"Baseball shouldn't mean this much."
I'm just not sure that I'm ready to go through this again.
Nobody is. And that's the rub. It's the best Red Sox team of my lifetime, a well-rounded machine with quality pitchers and big bats, a good defensive squad with a deep bench, a likable group of guys who care about one another. They deserve the benefit of the doubt, a clean slate with a fan base that won't panic every time something goes wrong. It's just that we can't help it. Last October nearly broke us. You can only heal so much.
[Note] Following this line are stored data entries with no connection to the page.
Co4Al2O9 (P-3c1) by r2SCAN -> shear modulus G 167 GPa, elastic modulus (E) 415 GPa
Nb4CP3 (P63/mmc), spin-orbit: if heavy by anisotropic Eliashberg theory in r2SCAN -> anisotropic Eliashberg T_c (r2SCAN, with any spin-orbit correction) 0.0 K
Formula, Space group, System, experiment, Method, Remark, Result
CsAlAsH, P3m1, +1.6% biaxial strain in the (0001) plane, -, r²SCAN, -, CBM effective mass 0.19 m_0
BiLi, "P63/mmc, hexagonal", -, -, r²SCAN, -, mean magnitude of the group velocity on the Fermi surface 6.458 10⁵ m/s; total-energy difference E − E_P4/mmm 197.2 meV per atom
D019 SnTi3, -, "ε_[0001] = +0.75%, uniaxial", -, r²SCAN, -, elastic strain energy 0.425 meV per atom; uniaxial stress σ (positive in tension) 1.468 GPa
Ti2N2Se, "P-3m1, trigonal", -, -, TM, -, ΔEf -1.4 eV atom⁻¹
C9H9ClO3, P21, at 1 GPa, -, MS0, doubtful, CBM effective mass 6.27 m_0
NiAlNa2O4, "P2/m, monoclinic", pressure: 6 GPa, -, r2SCAN0, not the ground state, maximum local spin moment 0.999 μB
zirconium disulfide, "Fd-3m, cubic", -, -, GFN1-xTB (tight binding), -, V/N 25 Å³/atom
ZnO2, Fm-3m, -, -, PBEsol, -, V/N 10 Å³/atom
TiV3SSe7, Pm, -, -, rev-vdW-DF2, -, ΔEf -0.8 eV atom⁻¹
NiSnBiSb, Pm, -, -, HSE06, -, D(E) averaged from about 0.2 eV below to about 0.2 eV above EF 0.367 states/eV per atom
C18H15NO2, "P21, monoclinic", pressure: 1.5 GPa, -, HSE06+D3, -, CBM effective mass 1.94 m_0
Cr3NbCN3, "P3m1, trigonal", -, -, r²SCAN, -, ΔEf -0.4 eV atom⁻¹
Sn3MgC4N8, "R-3m, rhombohedral", -, -, LDA, doubtful: it includes the strain energy of another functional's geometry, ΔEf -0.1 eV atom⁻¹
bismuth phosphate, "I41/a, tetragonal", -, -, r²SCAN, -, CBM effective mass 0.64 m_0
AlCsS2, "C2/c, monoclinic", -, -, PBEsol+D3(BJ), -, CBM effective mass 0.31 m_0
NiGaInScO6, "R3, rhombohedral", -, -, HSE06, -, maximum local spin moment 1.199 μB
Mg3HgZn4Se8, P3m1, -3% biaxial strain in the (0001) plane, -, HSE06, -, calculated direct band gap 1.454 eV; elastic strain energy 15.41 meV per atom; average in-plane stress (tensile positive) -3.282 GPa
NaCl-type cadmium sulfide, -, -4.5% biaxial (110) strain at constant perpendicular cell length, "unstrained CdS (wurtzite, P63mc): band gap = 2.45 eV (direct)", HLE17, -, calculated band gap 1.1 eV
RhAuSe2, "P63/mmc, hexagonal", "+6.75% shear, axes [0001] and [11-20]", -, PET-OMAD-S (machine-learned potential), -, elastic strain energy 4.865 meV per atom; τ 1.031 GPa
thortveitite-type scandium disilicate, -, -, -, AM05, -, calculated band gap 4.4 eV
Ga3FeMn2, "P4/mmm, tetragonal", -, -, r²SCAN, -, magnetic moment per atom 0.4 μB/atom
chalcopyrite CdSnP2, I-42d, -, "band gap = 1.17 eV (chalcopyrite, 298 K, direct)", HSE06, -, calculated direct band gap 1.209 eV; directionally averaged hole effective mass (harmonic mean) 0.188 m_0
Si2Ge3, R3m, at 3 GPa, -, PBEsol, -, V/N 21 Å³/atom
Mn2SrO8, "P-3m1, trigonal", -, -, HSE06+D3(BJ), -, CBM effective mass 1.64 m_0
InAgAuNi, "F-43m, cubic", -, -, PBEsol, -, D(E) averaged from about 0.2 eV below to about 0.2 eV above EF 0.433 states/eV per atom; mean magnitude of the group velocity on the Fermi surface 8.419 10⁵ m/s
cerium(III) oxide, "P-3m1, trigonal", -3% equibiaxial strain in (11-20), -, HSE06, -, maximum local spin moment 0.972 μB
In2B2As3Sb, "Fmm2, orthorhombic", pressure: 2 GPa, -, HSE06, -, calculated band gap 0.0 eV
GaAl4PAs4, R3m, +1.12% shear strain between [1-100] and [11-20], -, HSE06, -, calculated band gap 1.9 eV
CB4Cl6O, "R3m, rhombohedral", "+1.5% shear, axes [11-20] and [0001]", -, CAM-B3LYP, -, calculated direct band gap 8.616 eV
ordered ZnS0.5Se0.5, "Cm, monoclinic", "ε_[100] = -1%, uniaxial", -, PBEsol, -, CBM effective mass 0.13 m_0
CoInS2, "R-3m, rhombohedral", -, -, PBEsol, -, ΔEf -0.4 eV atom⁻¹
CrCaH6, "R-3, rhombohedral", -, -, r²SCAN, doubtful: two programs disagree under PBEsol, ρ_calc 2.400 g/cm^3; a-axis length 5.240 Å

Maybe enough time hasn't passed yet. I still remember everything about last October, those twelve playoff games unfolding like rounds in a classic boxing match, so many twists and turns that even Harold Lederman couldn't have scored it. I still remember the minutes and hours after that fateful Game 7 in the Bronx, when I called Dad just to make sure he was still breathing. I still remember the following afternoon, when everything hit me at once -- the residual emotions of the past three weeks swelling up like a killer wave, knocking me right on my back -- and I actually had to leave work early. It was too much. Baseball shouldn't mean this much.
A few months passed. I thought I was okay. Last Friday brought everything back. This isn't about a curse, it's about baggage, the way an accumulation of experiences alters your innate reactions. Like every Red Sox fan, I have baggage. Tons of it. Now we're heading into October with another dicey manager. My guard is up. I can't help it. At the same time, I'm going to spend my entire afternoon monitoring that Yankees doubleheader against Minnesota today. Because you never know.
Everything has changed. Nothing has changed. I don't want to go through this again. I can't live without it. I'm not sure I can handle it. I couldn't imagine any other way.